Although the model underlying this computation is a multiplicative one, it is not different in any important sense from additive models in more common use. By taking logarithms of these values we could get new values for which sums rather than products would have the desired rank orders. Even considering the arbitrariness of scaling conventions, these particular utility values are not unique; other values obtained by slight modifications of these will still provide pairwise products having almost the same rank order as the data. However, if the respondent had reacted to several pairs involving each attribute and we were to solve simultaneously for utilities "best fitting" all his preference data there is likely to be a unique solution apart from scaling.

Back to top

Computation

The numerical techniques available to convert the observed rank orders into estimates of utilities are similar to techniques of nonmetric scaling in [4, 5, 6]. The computing method used most frequently here is an iterative procedure which attempts to minimize a measure of "badness of fit" of the utilities to the data.
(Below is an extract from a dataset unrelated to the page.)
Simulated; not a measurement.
{"formula": "Al2WO6", "space_group": "P-31m", "property": "surface energy and band edges", "of": {"face": "(0 0 0 1)", "termination": "half a plane of Al, with 3 O at 1.03 Å beneath it as cut"}, "method": {"name": "r²SCAN on a slab, with HSE06 for the band edges that are marked so", "program": "dft", "known_error": "In our tests on ten faces, ionisation energies were on average 0.4 eV off in HSE06 and 0.8 in r²SCAN, and up to 1.1 and 1.7 too low (MgO), and seven faces' affinities 0.3 and 0.4 eV off on average, and up to 0.9 and 1.2; the surface energy is untested."}, "notes": ["The cut leaves half of one plane on each side, and a face that ends in a whole plane can have very different values.", "The cut breaks 30.6 Al–O (1.89 Å) bonds per nm², for the two new faces together.", "The slab is bare and stoichiometric. A learned potential (PET-OMat) chose its cut and starting positions, from which r²SCAN relaxed it, with its middle held. A reconstruction may have been missed.", "The values leave out spin–orbit coupling.", "The remaining notes are on the crystal's structure and ground state.", "The gap in r²SCAN is typically 20 to 30% too narrow, by our tests."], "caution": "Some of these results are doubtful; see the notes after them.", "values": {"surface_energy_J_per_m2": 1.35, "ionisation_energy_eV": 8.89, "electron_affinity_eV": 6.07, "ionisation_energy_hse06_eV": 9.73, "electron_affinity_hse06_eV": 5.93, "gap_at_face_eV": 2.82, "tensile_surface_stress_averaged_over_directions_N_per_m": -8.0, "outer_atoms_move_out_from_slab_middle_A": {"Al": -1.91}}, "structure": {"cell": {"a": 4.755, "c": 4.274}, "sites": [["Al", "2c", "1/3", "2/3", 0], ["W", "1b", 0, 0, 0.5], ["O", "6k", 0.331, 0, 0.2405]], "relaxed_in": "r²SCAN", "starting_structure": "a calculated one, made by putting other elements into a structure from the Materials Project or the Crystallography Open Database and relaxing it with the learned potential PET-OMat", "slab": {"atoms": 45, "thickness_A": 21.4, "surface_cell": {"a": 4.76, "b": 4.76, "gamma": 120.0}}}, "ground_state": {"method": "r²SCAN", "program": "dft", "energy_above_hull_meV_per_atom": 35, "magnetic_order": "none"}, "notes_on_the_results": {"notes": ["Relaxing forms new Al–O bonds of 1.95 Å in place of severed ones.", "It moves Al atoms by up to 1.9 Å, so the values are of a face that has rearranged, and may no longer end as it was cut.", "The remaining notes are on the crystal's structure and ground state.", "Another structure of this formula, one from Alexandria in space group P4_2/mnm, lies 22 meV per atom below the crystal."]}, "run_times": {"this_property": ["The learned potential PET-OMat, first guess at the structure, which DFT may not use (9 atoms): 9 s on 4 vCPUs (Intel Xeon).", "The learned potential PET-OMat, screening and relaxations of candidate slabs, 3 runs (at most 128 atoms): from 63 s (1 face) to 12 min (12 faces) on 16 vCPUs, summing to 14 min.", "r²SCAN relaxation in a fixed cell (45 atoms, 8 k-points, cell with vacuum, 8 steps): 32 s on 4 vCPUs (AMD EPYC 9R45).", "r²SCAN relaxation in a fixed cell, 5 runs (cell with vacuum): from 9 s (27 atoms, 16 k-points, 6 steps) to 34 s (72 atoms, 8 k-points, 7 steps) on 16 vCPUs (Intel Xeon), summing to 89 s.", "r²SCAN single point, 9 runs: from 4 s (9 atoms, 150 k-points) to 39 s (45 atoms, 15 k-points, cell with vacuum) on 4 vCPUs, summing to 2.3 min.", "r²SCAN single point, 3 runs (cell with vacuum): from 10 s (45 atoms, 25 k-points) to 18 s (72 atoms, 15 k-points) on 16 vCPUs (Intel Xeon), summing to 43 s.", "r²SCAN single point with band energies, 3 runs (cell with vacuum): from 21 s (45 atoms, 25 k-points, bands at 14 k-points) to 30 s (72 atoms, 15 k-points, bands at 26 k-points) on 16 vCPUs (Intel Xeon), summing to 78 s.", "r²SCAN single point with band energies, 2 runs (9 atoms, bands at 1 k-point): 6 s (150 k-points) and 6 s (96 k-points) on 4 vCPUs (Intel Xeon).", "HSE06 single point with band energies (9 atoms, 150 k-points, bands at 3 k-points): 8 s on 16 vCPUs (Intel Xeon).", "HSE06 single point, 3 runs (cell with vacuum): from 9 s (27 atoms, 9 k-points) to 30 s (45 atoms, 6 k-points) on 16 vCPUs (Intel Xeon), summing to 56 s.", "Together these used 5.1 vCPU-hours.", "These runs were for 3 cuts of its faces together."]}}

Since the data consists of only rank orders, the measure of fit must indicate the extent to which the pairwise products of utilities have rank orders similar to the data.

Two measures have been helpful; the first of these is Kentall's tau. Suppose we have n objects which have been approximately rank ordered from largest to smallest. The tau statistic is the difference between proportions of pairs in "right order" and "wrong order." A tau of 1.0 indicates a perfect rank order, a tau of -1.0 indicates a perfect negative relationship, and a value of zero indicates an unrelated ordering.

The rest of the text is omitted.